--- What to produce ---
Restate verbatim the span of lines below between the line with "mean distance to" and the line with "mean distance from S to", including those two lines, and only that span.

────

In3Ga3SeS2Te3, freestanding sheet
functional: GGA-PBEsol
mean distance to the nearest neighbour: 2.571 Å
height between the outermost atoms: 5.237 Å
lattice constant a: 6.842 Å
mean distance from Se to its 3 nearest neighbours: 2.567 Å
mean distance from S to its 3 nearest neighbours: 2.437 Å

MoIr in R-3m, neutral Ir vacancy, 32-atom cell
functional: GGA-PBE
density of states within about 0.4 eV of the Fermi level: 0.858 states/eV per atom

ordered Ge0.75Si0.25 in P3m1, No. 156, (11-20) surface plane, 6.0 Å slab, dangling bonds saturated with H
functional: GGA-PBE
distance between the film's outermost nuclei other than H: 3.979 Å
shortest distance between two atoms other than H: 2.413 Å

In5GaS6, Ge_In center (site 2 of 3) in a sheet, 1 of 15 replaced
functional: HSE06
remark: doubtful
ionization potential: 4.34 eV

SnGe2SeTe2 in P3m1, No. 156
functional: r²SCAN
electron effective mass: 0.25 m_e

Cu2SnS3 in Cc, No. 9, (0 1 0) surface plane, 11.6 Å thick
functional: GGA-PBE
remark: doubtful: the cells may differ in a second way, such as a distortion that only some of them made, so their differences needn't come from the stated change
work function: 4.87 eV

ordered PbS0.8Se0.2 in C2/m, No. 12
functional: RPBE
remark: doubtful: it includes the strain energy of another functional's geometry
formation energy: -0.51 eV/atom

tetragonal scheelite KO4I, (0 0 1) surface plane, 6.5 Å thick
functional: LDA
remark: doubtful: it includes the strain energy of another functional's geometry
surface energy: 0.26 J/m2

PbHfNP in R3m, No. 160, freestanding sheet, 1-layer
functional: PBE+D3(BJ)
density of states within about 0.2 eV of the Fermi level: 0.353 states/eV per atom

Hf4C3N in Pm-3m
functional: MS2
volume: 12.0 Å³/atom

ordered PtSTe0.25Se0.75, Ga_Pt center (next to 3 S and 3 Se) in a sheet, 25% Ga doping
functional: GGA-PBEsol
lattice constant a: 7.212 Å
height between the outermost atoms: 2.820 Å
mean distance from the doped site to its 6 nearest neighbours: 2.538 Å
change in area per atom: -2.114 %

Cr2TiS4 in C2/m
functional: r²SCAN
density of states within about 0.2 eV of the Fermi level: 0.408 states/eV per atom
spin polarisation near the Fermi level: 41.51 %
largest spin moment on one atom: 2.679 μB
r2SCAN+rVV10 predicts that the 121Sb Mössbauer spectrum of Sb2Se3 [C2/m] has an average isomer shift relative to InSb of -6.43 mm/s. r2SCAN+rVV10 predicts that the Mössbauer signal from 121Sb nuclei in SbSe2 [Cm, no. 8] has an average isomer shift relative to InSb of -6.31 mm/s. r²SCAN gives the 121Sb Mössbauer spectrum of TaNbSb4 [Cm] an average isomer shift relative to InSb of 0.24 mm/s. r2SCAN+rVV10 gives the Mössbauer signal from 121Sb nuclei in InGaAlSb3 [Imm2, no. 44] an average isomer shift relative to InSb of 0.88 mm/s. r2SCAN+rVV10 gives the Mössbauer signal from 121Sb nuclei in BaCuSb2 [P4/nmm, no. 129] an average isomer shift relative to InSb of -0.31 mm/s. r²SCAN gives the Mössbauer signal from 121Sb nuclei in Mg2CuAuSb2 [Pm, no. 6] an average isomer shift relative to InSb of 0.94 mm/s. r²SCAN gives the Mössbauer signal from 121Sb nuclei in La21Cr8C12Sb7 [Fm-3m, no. 225] an average isomer shift relative to InSb of 1.37 mm/s. r2SCAN+rVV10 predicts that the Mössbauer signal from 121Sb nuclei in NiRu3Sb12 [R-3, no. 148] has an average isomer shift relative to InSb of -0.61 mm/s.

compound	space group	case	method	lattice constant a [Å]	lattice constant c [Å]	lab value
tetragonal potassium tetrabromoplatinate	P4/mmm	+2.4% biaxial strain in the (001) plane, indexed on the ordered cell	DFT-PBE	7.679	4.401	unstrained K2PtBr4 (P4/mmm): a = 7.35, c = 4.326 Å (cell quoted from ICSD 6063)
{"compound": "Xe", "space_group": "#166", "system": "under 4 GPa", "method": "HSE06+D3", "computed band gap [eV]": 7.69, "observed": "Xe (Fm-3m) at ambient pressure: band gap = 9.29 eV"}
{"compound": "La2FeAlO6", "space_group": "#123", "method": "PBEsol", "density of states within about 0.2 eV of the Fermi level [states/eV per atom]": 0.322, "spin polarisation near the Fermi level [%]": -79.01, "largest spin moment on one atom [μB]": 1.087}
{"compound": "MnCo2Tl3", "space_group": "P4/mmm", "method": "HSE06", "computed band gap [eV]": 0.00}
{"compound": "Sc2Pd3ZnSi4", "space_group": "#115", "method": "r2SCAN", "lowest optical phonon at the zone centre (negative if imaginary) [cm⁻¹]": 79.89}
{"compound": "TiSiGe", "space_group": "#43", "method": "LAK", "computed band gap [eV]": 0.00}
{"compound": "WMoO6", "space_group": "P4/mmm", "method": "LDA", "density of states within about 0.2 eV of the Fermi level [states/eV per atom]": 0.200}
{"compound": "Bi3S4", "space_group": "#166", "system": "-0.8% biaxial strain parallel to (0001)", "method": "HSE06+D3(BJ)", "volume [Å³ per atom]": 24.7}
{"compound": "SnGe7", "space_group": "P-4m2", "method": "r2SCAN", "elastic constant C44 [GPa]": 57.17, "Poisson's ratio (Hill average)": 0.211, "Vickers hardness (empirical estimate) [GPa]": 7.081, "longitudinal speed of sound in a polycrystal [km/s]": 4.888, "transverse speed of sound in a polycrystal [km/s]": 2.957, "elastic Debye temperature [K]": 336.1}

────

--- Output below ---
mean distance to the nearest neighbour: 2.571 Å
height between the outermost atoms: 5.237 Å
lattice constant a: 6.842 Å
mean distance from Se to its 3 nearest neighbours: 2.567 Å
mean distance from S to its 3 nearest neighbours: 2.437 Å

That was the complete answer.